I don't necessarily think it's depressing. Printing, then moving all that paper around, is horrifically expensive, especially in this spread-out, newsstand-light country of ours. (This explains why there is a more vibrant print culture in, say, the compact UK.) The web removes those production/distribution costs; and so it's more possible than ever to make reasonable money with a reader-centric model. The margins aren't big enough for the mega-corporations, but there's a space for profitability there that sooner or later, people will exploit.

The key is educating your readership. If readers value editorial independence--and increased responsiveness to readers' concerns--they've got to be willing to pay a reasonable price. I think the effectiveness of the right-wing in this country is largely due to their acknowledgment that people who want to change the world should be prepared to pay for it.

There's nothing wrong with people wanting to get something for nothing (or cheaply); but readers should know what they lose as well as what they gain from a publication using an advertiser-centric model.

Posted by: Mike of Angle at September 13, 2007 05:31 PM

"So there's no necessary conflict between ideology and making money."
Making money is the ideology of the land. Is there another?

Posted by: donescobar at September 13, 2007 06:23 PM

Bernard,

That was heart-wrenching. Thank you!

Posted by: saurabh at September 13, 2007 10:18 PM

amish people are better equipped to survive a post-global-warming world than anybody else

Posted by: almostinfamous at September 14, 2007 11:13 AM

I don't know if anyone here is a fan of HBO's "The Wire", but what with all this media talk, I'd recommend it when the 5th season hits in a few months.

They've examined the drug trade, police corruption, union corruption, political corruption, and failing inner-city schools in past seasons with an eloquence and amazing storytelling ability.

Next season? They attack the media. I'm sure all of these points will be addressed throughout the season, as they've never slouched before.

Posted by: B at September 14, 2007 12:59 PM

The same pretty much holds true of radio and television, no?

Posted by: Terrible at September 14, 2007 03:53 PM

The same pretty much holds true of radio and television too, no?

Posted by: Terrible at September 14, 2007 03:54 PM

Posted by Mike of Angle at September 13, 2007 05:31 PM

Fair points. Most of all, it's important to know how the game is played.

I have a friend (a film critic) who's often said the same about films versus TV. Roughly speaking, the audience are the customers for films. For TV, they're the commodity sold to advertisers. Roughly speaking.
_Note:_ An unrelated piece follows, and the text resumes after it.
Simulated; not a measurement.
{"formula": "CoNbTe2", "space_group": "Cmce", "property": "orbital make-up of the electronic states", "method": {"name": "r²SCAN+rVV10, with Löwdin's projections of the states", "program": "our DFT code", "known_error": "In our tests on 61 crystals, our DFT code and VASP agreed within 0.05 eV on a centre and 1 point on a share nine times in ten, but another choice of orbitals often changes a share by 10 to 60% of itself, and typically moves a centre by 0.1 eV, or by 0.3 for an early metal's d and 0.7 for a metal's p."}, "notes": ["Our DFT code projects the states on free atoms' orbitals, made orthogonal by Löwdin's method, and our own script averages over energy, so counts and shares are approximate.", "A shell's centre is the mean energy of the middle 80% of its filled states, over all its element's atoms, and its marks are the means around their 10% and 90% points. Its count includes its share of the bonds, so a formally empty shell has one too.", "Energies are from the Fermi level, and states are counted down to −12 eV, or −17 for Nb 4d, Te 5s and Te 5p. A shell may have gaps between its marks, so its centre is a mean and needn't be a level. Weight in a distant band can pull a mark far out, and the centre too.", "Densities of states are of both spins, and are converged to about 5%, except beside narrow peaks and in dips. Those at the Fermi level are averaged over about 0.1 eV, so beside a steep edge they take in its tail.", "The rest of the states lies in shells that aren't named, such as most elements' outer s, or in no orbital, as between the atoms. Most metals' empty p shells aren't projected on, so their neighbours' counts and shares take in part of that weight.", "These states are calculated without spin–orbit coupling, which would split Te 5p.", "The remaining notes are on the crystal's structure and ground state.", "A measured crystal that otherwise matches it is reported with a distortion to a lower symmetry, which the calculated one lacks.", "r²SCAN+rVV10 can give a metal moments that are too large, or that the real one lacks, and can choose the wrong order."], "values": {"filled_shells": {"Co 3d": {"electrons_per_atom": 7.9, "centre_eV": -2.21, "lower_mark_eV": -4.2, "upper_mark_eV": -0.6}, "Nb 4d": {"electrons_per_atom": 4.4, "centre_eV": -2.79, "lower_mark_eV": -6.8, "upper_mark_eV": -0.6}, "Te 5s": {"electrons_per_atom": 1.8, "centre_eV": -11.86, "lower_mark_eV": -12.8, "upper_mark_eV": -7.1}, "Te 5p": {"electrons_per_atom": 4.2, "centre_eV": -3.68, "lower_mark_eV": -5.8, "upper_mark_eV": -1.3}}, "states_at_the_fermi_level_per_eV_per_atom": 0.54, "mean_states_per_eV_per_atom_in_ranges_from_the_fermi_level": {"−1.5 to 0 eV": 0.85, "−0.3 to 0 eV": 0.48, "0 to 0.3 eV": 0.66, "0 to 1.5 eV": 0.61}, "shares_at_the_fermi_level_percent": {"Nb 4d": 38, "Co 3d": 38, "Te 5p": 19, "Te 5s": 1, "the rest": 4}, "states_at_the_fermi_level_per_eV_per_atom_of_its_element": {"Co 3d": 0.83, "Nb 4d": 0.83, "Te 5s": 0.008, "Te 5p": 0.2}}, "structure": {"cell": {"a": 7.863, "b": 14.681, "c": 6.292}, "sites": [["Co", "8f", 0, 0.0576, 0.1473], ["Nb", "8d", 0.2916, 0, 0], ["Te", "8e", 0.25, 0.1598, 0.25], ["Te", "8f", 0, 0.1106, 0.7544]], "relaxed_in": "r²SCAN+rVV10", "starting_structure": "a calculated one from the Materials Project"}, "ground_state": {"method": "r²SCAN+rVV10", "program": "our DFT code", "energy_above_hull_meV_per_atom": 78, "magnetic_order": "antiferromagnetic"}, "notes_on_the_results": {"notes": ["Within 1.5 eV of the Fermi level the density of states, per eV and atom and averaged over about 0.1 eV, is highest (1.20) at −1.35 eV. Within 1.5 eV of the Fermi level it is lowest (0.33) at +0.75 eV.", "The remaining notes are on the crystal's structure and ground state.", "The crystal lies 78 meV per atom above another structure of this formula, one built by analogy with a form of CoTaTe₂, in space group P3m1."]}, "run_times": {"this_property": ["Our DFT code, r²SCAN+rVV10 single point with density of states (16 atoms, 150 k-points, 1,100-point k-mesh for the density of states, spin-polarised): 3.9 min on 16 vCPUs (AMD EPYC)."]}}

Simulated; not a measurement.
{"formula": "KRhF4", "space_group": "C2/c", "property": "refractive index and optical absorption", "method": {"name": "r²SCAN by independent particles, moved to HSE06's gap, without excitons, local fields, phonons or spin–orbit coupling", "program": "dft"}, "notes": ["If this gap lies between the filled and the empty d levels of Rh, excitations within that shell can absorb light far below it.", "The onsets share the error of HSE06's gap. In our tests on 13 compounds of Ru, Rh or Os without moments, to which it gave under 2.3 eV, HSE06's gap was always wider than the measured one, by 0.35 eV on average.", "Coordinates of k are in the reciprocal axes of the conventional cell.", "The remaining notes are on the crystal's structure and ground state.", "In our tests on compounds of Rh, Ir, Pd, Pt or Au with oxygen or a halogen, the gap in r²SCAN was typically 30 to 50% narrower than HSE06's, which may itself be too wide."], "caution": "Some of these results are doubtful; see the notes after them.", "structure": {"cell": {"a": 13.917, "b": 5.138, "c": 5.147, "beta": 112.49}, "sites": [["K", "4e", 0, 0.2373, 0.25], ["Rh", "4c", 0.25, 0.25, 0], ["F", "8f", 0.1013, 0.3254, 0.8891], ["F", "8f", 0.2082, 0.0844, 0.6239]], "relaxed_in": "r²SCAN", "starting_structure": "a calculated one from the Open Quantum Materials Database"}, "values": {"refractive_index_at_long_wavelengths": 1.72, "electronic_permittivity": 2.95, "refractive_index_at_589_nm": 1.77, "refractive_index_at_589_nm_by_polarisation": {"nearly perpendicular to the bc plane": 1.7, "at 4° from c": 1.8, "along b": 1.82}, "birefringence_at_long_wavelengths": 0.074, "birefringence_at_589_nm": 0.121, "abbe_number": 15, "onset_of_direct_absorption_at_1_per_μm_eV": 3.29, "onset_above_band_gap_eV": 0.09, "onset_of_direct_absorption_at_10_per_μm_eV": 3.89, "direct_absorption_at_589_nm_per_μm": 0, "efficiency_of_an_ideal_solar_cell_0.5_μm_thick_by_direct_absorption_percent": 2.3}, "ground_state": {"method": "r²SCAN", "program": "dft", "energy_above_hull_meV_per_atom": 10, "magnetic_order": "none"}, "notes_on_the_results": {"notes": ["The shift to HSE06's gap, of 1.78 eV, is probably set by d or f levels. It would then be false for the other transitions, and this spectrum far from the real one.", "Every transition is moved up by 1.78 eV, which makes the least direct gap 3.21 eV, as in HSE06. That is also its band gap, to within 0.02 eV.", "The transition across r²SCAN's least direct gap, at the zone-boundary point k = (1, 0, 0), is forbidden or nearly so: its Kane energy 2|p|²/m is under 0.01 eV. No transition at that point up to 3.0 eV higher has a mean Kane energy of 1 eV.", "Some polarisation reaches 1 per μm at 3.27 eV, and at 4.35 eV all of them do, a spread of 1.08 eV. The first polarisation lies along b and the last perpendicular to the bc plane, 90° apart.", "Up to 10 eV, the mean ε₂, smoothed by 0.1 eV, has peaks of 2.8 at 4.0 eV, 3.3 at 8.0 eV and 3.1 at 9.3 eV.", "Sunlight (AM1.5G) offers 1.1 mA/cm² above the band gap of 3.20 eV, of which a film 500 nm thick on a mirror, with no reflection at its front, absorbs 0.9. With only the radiative loss of a perfect absorber with that gap, a film's efficiency would be 2.3%. That is as uncertain as the absorption near the edge.", "The shift exceeds the gap that it corrects, so the strength of the absorption near the edge is uncertain."], "on_the_method": {"known_error": "In our test on pyrite, in which so large a shift was set by d levels, this method put the edge of absorption over 1 eV too high."}}, "run_times": {"this_property": ["HSE06 single point with band energies (12 atoms, 120 k-points, bands at 5 k-points): 31 s on 16 vCPUs (Intel Xeon).", "r²SCAN single point with independent-particle optics (12 atoms, 120 k-points, 60-point k-mesh for the optics, 101 bands, k·p interpolation between the k-points): 29 s on 4 vCPUs (Intel Xeon).", "r²SCAN single point with independent-particle optics (12 atoms, 120 k-points, 1 k-point for the optics, 26 empty bands): 11 s on 4 vCPUs (AMD EPYC).", "Together these used 11 vCPU-minutes."]}}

In any case, at some point I'll attempt a post on these issues, but thanks to you and Jonathan Schwarz for some thoughtful material for that. When people talk about the bias in media, I think they often overlook that for most outlets a commercial bias is the strongest, above any partisan leaning. (Heavily-subsidized loss-leaders such as the Weekly Standard and the National Review are another matter.)